The lease improvement will be subject to tax in the lessor’s hands “in the year in which the right to have the improvement accrues to the lessor, less the present value of the full value of the improvements over the lease period discounted at 6%”, according to Chong.
She says the “repairs to shelving, flooring, windows and doors as a result of the looting would usually be deductible in full in the year the expense was incurred as they are likely to be repairs”.
She adds: “Where the tenant receives Sasria compensation for the repairs, there is a deemed output Vat on the payment received if the tenant is a Vat vendor. The compensation received for repair expenses would be a recovery and not claimable as deductions. In effect, amounts incurred for repairs which [are] more than the Sasria compensation would be claimable as deductions.”
Chong cautions that “capital type expenditure necessary where the building is burnt to the ground is more complicated”.
She advises that the “remaining unclaimed ‘leasehold improvement’ deductions potentially give rise to a capital loss for the tenant, with the Sasria compensation payment as proceeds”.

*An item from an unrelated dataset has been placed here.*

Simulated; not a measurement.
{"material": "I4/mmm NbPd₃(101) on P2/c NiWO₄(120)", "family": "metals on semiconductors and insulators", "design": {"substrate": "NiWO4", "film": "NbPd3", "fit": 1}, "method": "One abrupt interface between two stoichiometric slabs in vacuum, at 0 K, with the film strained to the substrate. Indices are on the axes of each space group's standard setting. Each crystal was relaxed beforehand in r²SCAN+rVV10 in VASP. The learned potential PET-MAD ranked its faces and endings, and with D3 chose the arrangement, and but for magnetic metals and some other magnets set the film's thinning and inner displacements and each slab's far face, which DFT holds as they are. r²SCAN+rVV10 in our DFT code (PAW, 480 eV, dipole correction) relaxed up to 6 Å on each side of the interface, and the same atoms of each slab alone, for up to three pairs of endings. The values are those of the pair with the highest work of separation less the cost of its two cuts, which is the potential's less what the bare slabs gain in DFT. Band edges are those of the unstrained bulk crystals in HSE06, plus any spin–orbit shift from r²SCAN in VASP, lined up by the atoms' potentials in each slab's middle, and followed to the interface along any field there.", "check_against_measurements": {"summary": "The barriers were compared with published measurements on 249 pairs, whatever face was measured and with a pair's two barriers related by its measured gap, and were 0.45 eV off for electrons and 0.53 for holes (root mean square), with the largest misses on wide gaps. Their differences between two substrates under one metal beat predicting none, though for electrons only narrowly without the gaps of over 5 eV, but those between two metals on one substrate didn't: they were 0.44 eV off against 0.38, though 70% of those measured at 0.2 eV or more had the right sign. The works were compared with those of 62 pairs, mostly from liquid drops on ceramics or glass and then raised by 28% (the median by which the solid metals' calculated surface energies exceed their liquids' measured surface tensions), and were 0.76 J/m² too high on average, most of all on nitrides, SiC and diamond, and their differences were worse than predicting none (1.04 against 0.54 J/m²). The dipole is unchecked. Where two metals' barriers were calculated to differ by 0.65 eV or more, the measured difference was typically a third of that, so a ranking of metals is the calculation's, and may not hold in real contacts. The 25 electron barriers that were calculated at 0.6 eV or less, with 1.5 eV or more for holes, were 0.5 eV too low on average. About a fifth of the library was added after this comparison: most of its magnets, ordered alloys and semimetals, every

“This could give rise to a recoupment for deductions claimed previously and/or capital gain. Where the Sasria compensation is greater than the base cost of the building and the compensation is used to construct the replacement building within 12 months and brought into use within three years, the tenant can elect to have any capital gains or recoupment proportionately spread over the new write-off period.”
Taxpayers are advised that they have the burden of proving any deductions claimed.
They must be prepared to provide supporting documentation. Sars is likely to carefully scrutinise the tax treatment of the Sasria/insurance compensation payments and resulting tax implications, including any tax deductions claimed.
Chong advises: “Ultimately, whether expenses are for repairs, improvement or replacement asset[s] will be very fact-specific. The interplay between the availability of specific building allowances or leasehold improvement deductions for lessees give rise to added complexity.”
She recommends: “Taxpayers should seek advice where necessary to ensure that the Sasria/insurance compensation payments do not give rise to an unexpected tax bill down the line in the form of additional assessments from Sars, with penalties and interest.”